Characteristics of laminar separation flutter of two-dimensional airfoils at low Reynolds numbers

Highly nonlinear and complex viscous effects occur in laminar separation flutter at low Reynolds numbers, so it is very difficult to predict and analyze this phenomenon. However, this phenomenon can affect the flight stability of some flying animals and micro-air vehicles significantly. Therefore, it is essential for us to investigate the mechanisms of triggering and sustaining oscillations, in order to suppress and even avoid this type of flutter during flight. The unsteady Reynolds Averaged Navier-Stokes (RANS) equation and γ-Re_θt transition model are used to simulate the complex viscous flow phenomena, and are coupled with the structure motion equation to establish the time domain aeroelastic analysis method. The solution for the time domain is the fourth order implicit Adams linear multi-step method, which is based on the prediction-correction method. This aeroelastic analysis method is used to simulate the laminar separation flutter responses of the NACA0012 airfoil. The results indicate that this method can simulate laminar separation flutter accurately.
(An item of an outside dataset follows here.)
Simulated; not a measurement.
{"formula": "Ba2CdPuS5", "space_group": "Cmc2_1", "property": "effective masses", "method": {"name": "r²SCAN+rVV10 without spin–orbit coupling or phonons, as the bare bands' conductivity masses, averaged over each edge's carriers at 300 K", "program": "The DFT code and BoltzTraP2 26.3.1"}, "notes": ["A carrier's mass is the harmonic mean over directions.", "The distance to the next band is the least at one k-point, among the states within 0.1 eV of the edge.", "A density-of-states mass is that of one band with both spins which would hold as many carriers.", "The moments are held in their order, which a real crystal may have lost at 300 K. Another order, even of nearly the same energy, can halve or double a heavy mass.", "Values are capped at 50 mₑ. A heavier mass is only rough, and the interpolation's noise can make it far too light.", "In reality an actinide's 5f bands are much changed by spin–orbit coupling and by correlation, which are left out, so the figures for any edge that is made of them are only a rough guide.", "Coordinates of k are in the reciprocal axes of the conventional cell.", "The remaining notes are on the crystal's structure and ground state.", "A partly filled 5f shell has several states in r²SCAN, and a calculation can end in one that is up to 0.1 eV per atom above the lowest, with another gap and another ranking of the magnetic orders.", "r²SCAN puts the filled 5f levels of plutonium too high and the empty ones too low, so the real gap may be much wider than r²SCAN's.", "With spin–orbit coupling a gap in r²SCAN+rVV10 is usually too narrow, so it needn't be nearer the real one than the gap without.", "r²SCAN+rVV10 can choose the wrong magnetic order, or give one to a crystal that really has none."], "caution": "Some of these results are doubtful; see the notes after them.", "values": {"electron_mass_mₑ": 12, "electron_masses_by_direction_mₑ": {"along a": 4.8, "along c": 44, "along b": "over 50"}, "electron_density_of_states_mass_mₑ": 8.1, "effective_density_of_conduction_states_at_300_K_per_cm3": 5.8e+20, "conduction_bottom_at": "zone-boundary point k = (0.5, 0.5, 0)", "distance_to_the_next_conduction_band_of_its_spin_eV": 0.0, "distance_to_the_conduction_bottom_of_the_other_spin_eV": 1.34, "hole_mass_mₑ": 3.6, "hole_masses_by_direction_mₑ": {"along b": 1.9, "along a": 4.9, "along c": 7.9}, "hole_density_of_states_mass_mₑ": 2.3, "effective_density_of_valence_states_at_300_K_per_cm3": 8.6e+19, "valence_top_at": "Γ", "distance_to_the_next_valence_band_of_its_spin_eV": 0.0, "distance_to_the_valence_top_of_the_other_spin_eV": 0.25}, "structure": {"cell": {"a": 4.188, "b": 17.796, "c": 12.817}, "sites": [["Ba", "4a", 0, 0.1092, 0], ["Ba", "4a", 0, 0.1283, 0.3767], ["Cd", "4a", 0, 0.4556, 0.2368], ["Pu", "4a", 0, 0.2078, 0.672], ["S", "4a", 0, 0.0578, 0.6297], ["S", "4a", 0, 0.2859, 0.036], ["S", "4a", 0, 0.3069, 0.3104], ["S", "4a", 0, 0.3551, 0.6848], ["S", "4a", 0, 0.4957, 0.915]], "relaxed_in": "r²SCAN+rVV10", "starting_structure": "a calculated one from the Alexandria database"}, "ground_state": {"method": "r²SCAN+rVV10", "program": "dft", "energy_above_hull_meV_per_atom": 3, "magnetic_order": "ferromagnetic"}, "notes_on_the_results": {"notes": ["Electrons, whose edge lies at the zone-boundary point k = (0.5, 0.5, 0): 4.79 mₑ along a, 43.6 along c and 67 along b, with a harmonic mean of 12.2. Their density-of-states mass, that of one band with both spins which would hold as many carriers as all their valleys do, is 8.12 mₑ. At the edge's own wavevector, the next band of its spin lies 0.02 eV higher. Among the states within 0.1 eV of the edge, that vertical distance falls to zero. The other spin's edge lies about 1.34 eV higher.", "The gap of these bands, 0.67 eV, is well under HSE06's, 1.52, so their edges may be other states than the real ones, or have other shapes.", "The remaining notes are on the crystal's structure and ground state.", "The ground state's moments on plutonium are the spins alone, without the orbital moments that spin–orbit coupling brings. The real moments on plutonium, and their order, may be quite different, or they may vanish."], "on_the_method": {"known_error": "We have no test on magnets or on bands as narrow as its electrons' and holes', whose masses depend strongly on the functional, and whose real carriers often hop as small polarons."}}, "run_times": {"this_property": ["r²SCAN+rVV10 single point with band energies, 6 runs (18 atoms, 120 k-points, spin-polarised): from 2.5 min (bands at 204 k-points) to 11 min (bands at 320 k-points) on 16 vCPUs, summing to 31 min.", "BoltzTraP2, band interpolation and Boltzmann transport (18 atoms, 17 bands, 375 irreducible k-points): 6 s on 4 vCPUs (Intel Xeon).", "Together these used 8.4 vCPU-hours."]}}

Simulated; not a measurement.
{"formula": "InAl3As4", "space_group": "P-43m", "property": "doping limits", "method": {"name": "r²SCAN supercells of the charged native defects, at one k-point, corrected for their size, and set against HSE06's band edges, with the energies of some that come near setting a limit from a larger supercell of 96 atoms", "program": "VASP 6.6.1, with our DFT code for the band edges and the permittivity, and pydefect 0.10.1 for the correction", "known_error": "Where two crystals' limits differed by 0.75 eV or more, the one with the lower value had reached the higher measured carrier density in 26 of 26 p-type pairs, mostly against three oxides, and 36 of 47 n-type ones, and in wide gaps the limits can be too hopeful by 0.7 eV or more."}, "notes": ["The limits are from vacancies of In, Al and As; interstitial In, Al and As; the antisites As on Al, As on In, Al on As, In on As and In on Al. Net charges are in brackets, with any spin. With its electrons paired, each is taken at its usual charges, or, if it has none, at growing charges of both signs, up to one that is too great for it, and beyond 4 only as far as its ions' full charges lead. Unpaired electrons are tried where one of those states has a level for them. A listed state needn't be the defect's stable one anywhere in the gap, and at a high charge may include carriers that the host traps beside it. The supercell has 48 atoms, and its images lie 10.0 Å apart. There, at one mean-value k-point, away from Γ, VASP relaxed 74 defect structures with PBEsol, and then, with r²SCAN, each defect's best at each charge that it held. A relaxation stops, often at its first step in the second functional, once it is predicted to gain under 4 meV more in the first or 8 meV in the second, and that gain is counted. One that runs out of steps may have up to 50 meV left. The size correction (after Kumagai and Oba) uses a static permittivity of 11.2.", "A limit is the Fermi level at which the first of these native defects costs nothing, and says nothing of whether a dopant dissolves or is shallow.", "The remaining notes are on the crystal's structure and ground state.", "The gap in r²SCAN is typically 20 to 30% too narrow, by our tests."], "caution": "Some of these results are doubtful; see the notes after them.", "values": {"host_band_gap_eV": 2.18, "p_type_limit_above_valence_band_eV": -0.26, "n_type_limit_below_conduction_band_eV": -0.09, "growth_for_these_limits": "the best for each doping"}, "structure": {"cell": {"a": 5.78}, "sites": [["In", "1a", 0, 0, 0], ["Al", "3c", 0, 0.5, 0.5], ["As", "4e", 0.2606, 0.2606, 0.2606]], "relaxed_in": "r²SCAN", "starting_structure": "an ordered model of a disordered alloy, made by putting other elements into a structure from the Materials Project or the Crystallography Open Database and relaxing it with the learned potential PET-OMat"}, "ground_state": {"method": "r²SCAN", "program": "our DFT code", "energy_above_hull_meV_per_atom": 11, "magnetic_order": "none"}, "notes_on_the_results": {"notes": ["Aligned by the mean electrostatic potential, HSE06's valence-band top lies 0.21 eV below r²SCAN's, and its conduction-band bottom 0.08 eV above r²SCAN's, whose gap is 1.88 eV with the supercell's settings. The chemical potentials are bounded by the crystal's competing phases, calculated in our DFT code with r²SCAN at 0 K. Any lower form of its own formula is ignored. These energies put the crystal 11 meV per atom above its competing phases of other formulas, which is within the functional's error, so it is taken as level with them, which narrows the chemical potentials' range or fixes them.", "With r²SCAN, VASP also relaxed the defects that come within 0.2 eV of setting a limit in a larger supercell, of 96 atoms whose images lie 14.2 Å apart, and corrected them likewise. That changed their energies by −0.03 eV for interstitial Al (3+), +0.05 eV for As on In (2+), 0.00 eV for As on Al (2+), −0.06 eV for the Al vacancy (3−) and −0.12 eV for the In vacancy (3−). The results include those changes, while the structures and the other defects' energies are the first cell's. The first cell alone gave a p-type limit of −0.26 eV and an n-type limit of −0.11 eV. In our tests, doubling the cell once more moved such defects' pinning levels by 0.03 eV on average, either way, and by 0.16 at most.", "p-type limit: −0.26 eV, counted from the valence-band top into the gap, and so inside the band. Only with the Fermi level there would interstitial Al (3+) and As on In (2+) cost nothing. By HSE06's edges that is too near the edge to tell whether p-type doping is hindered. This is with chemical potentials, counted from the elements at 0 K, of −0.42 eV for In, −0.89 eV for Al and −0.36 eV for As, in equilibrium with solid AlAs from the Materials Project and solid InAs from the Materials Project.", "In that growth, with the Fermi level at the valence-band top, the formation energies, in the order in which the donors would pin it, are 0.78 eV for interstitial Al (3+), 0.52 eV for As on In (2+), 0.75 eV for As on Al (2+), 1.89 eV for interstitial In (3+), 2.14 eV for the As vacancy (3+), 1.81 eV for interstitial Al (2+, spin 1/2), 2.77 eV for interstitial As (3+), 1.09 eV for As on In (+, spin 1/2), 2.30 eV for interstitial In (2+, spin 1/2), 2.43 eV for the As vacancy (2+, spin 1/2), 1.26 eV for As on Al (+, spin 1/2), 2.99 eV for interstitial As (2+, spin 1/2), 2.41 eV for interstitial As (+), 2.46 eV for the As vacancy (+) and 2.79 eV for interstitial In (+). Where a defect costs more at a greater charge, by these energies it never takes that charge with the Fermi level in the gap. Interstitial Al (3+) has 4 As at 2.44 Å.", "n-type limit: −0.09 eV, counted from the conduction-band bottom into the gap, and so inside the band. Only with the Fermi level there would the Al vacancy (3−) cost nothing. By HSE06's edges that is too near the edge to tell whether n-type doping is hindered. This is with chemical potentials, counted from the elements at 0 K, of 0.00 eV for In, −0.47 eV for Al and −0.78 eV for As, in equilibrium with elemental In, solid AlAs from the Materials Project and solid InAs from the Materials Project.", "In that growth, with the Fermi level at the conduction-band bottom, the formation energies, in the order in which the acceptors would pin it, are 0.26 eV for the Al vacancy (3−), 0.49 eV for the In vacancy (3−), 1.15 eV for In on As (2−), 1.26 eV for the Al vacancy (2−, spin 1/2), 2.70 eV for the As vacancy (4−, spin 1/2), 2.16 eV for the As vacancy (3−), 1.45 eV for the In vacancy (2−, spin 1/2), 1.61 eV for Al on As (2−), 2.10 eV for the As vacancy (2−, spin 1/2), 5.67 eV for interstitial As (4−, spin 1/2), 4.68 eV for interstitial As (3−), 1.72 eV for In on As (−, spin 1/2), 2.20 eV for the As vacancy (−), 4.58 eV for interstitial As (2−, spin 1/2), 2.33 eV for Al on As (−, spin 1/2) and 3.11 eV for interstitial As (−). Where a defect costs more at a greater charge, by these energies it never takes that charge with the Fermi level in the gap. Around the Al vacancy (3−), its 4 nearest As (at first 2.47 Å away) move about 0.15 Å inwards.", "In on Al (2−) and In on Al (−) are left out, since each doesn't hold that charge here, and gives electrons to the conduction band or to distant atoms. Whether a defect holds a charge was tested only in PBEsol or r²SCAN, so a state that is left out might be held with the Fermi level between r²SCAN's band edge and HSE06's. The n-type limit lies beyond r²SCAN's own band edge, so such a state could pin the Fermi level sooner. A hole or an electron in a wide orbital that is made of a band's own states is taken to move with that band's edge from r²SCAN to HSE06. The formation energies above include that change, which is 0.08 eV for interstitial As (4−, spin 1/2)."]}, "run_times": {"this_property": ["Our DFT code, r²SCAN single point (8 atoms, 54 k-points): 5 s on 4 vCPUs (AMD EPYC).", "Our DFT code, HSE06 single point (8 atoms, 54 k-points): 14 s on 16 vCPUs (AMD EPYC).", "Our DFT code, r²SCAN single point with band energies (8 atoms, 5×5×5 k-mesh, bands at 4 k-points): 5 s on 4 vCPUs (AMD EPYC).", "Our DFT code, r²SCAN DFPT Γ-point phonons, permittivity and Born charges with their ground state (8 atoms, 5×5×5 k-mesh, further k-points of its own for the field's response): 29 s on 16 vCPUs (AMD EPYC).", "pydefect, finite-size charge corrections, 111 runs: 2 to 3 s each on 4 vCPUs, summing to 4.2 min.", "Its runs, timed or not, include those on the perfect crystal, and any on an element, but not those behind its hull of competing phases."]}}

The characteristics of laminar separation flutter at different turbulence intensities have been compared and analyzed. It can be found from transient flow results that laminar separation plays a critical role in initiating and sustaining pitching oscillations, and the shedding vortex with high frequencies enhance only nonlinearity of aerodynamics. Turbulence can inhibit Limit Cycle Oscillation (LCO) to some extent. A comparison of the responses of laminar separation flutter of the airfoils of different thicknesses and cambers shows that laminar separation flutter can be suppressed when the thickness of the airfoil decreases or the camber of the airfoil increases properly.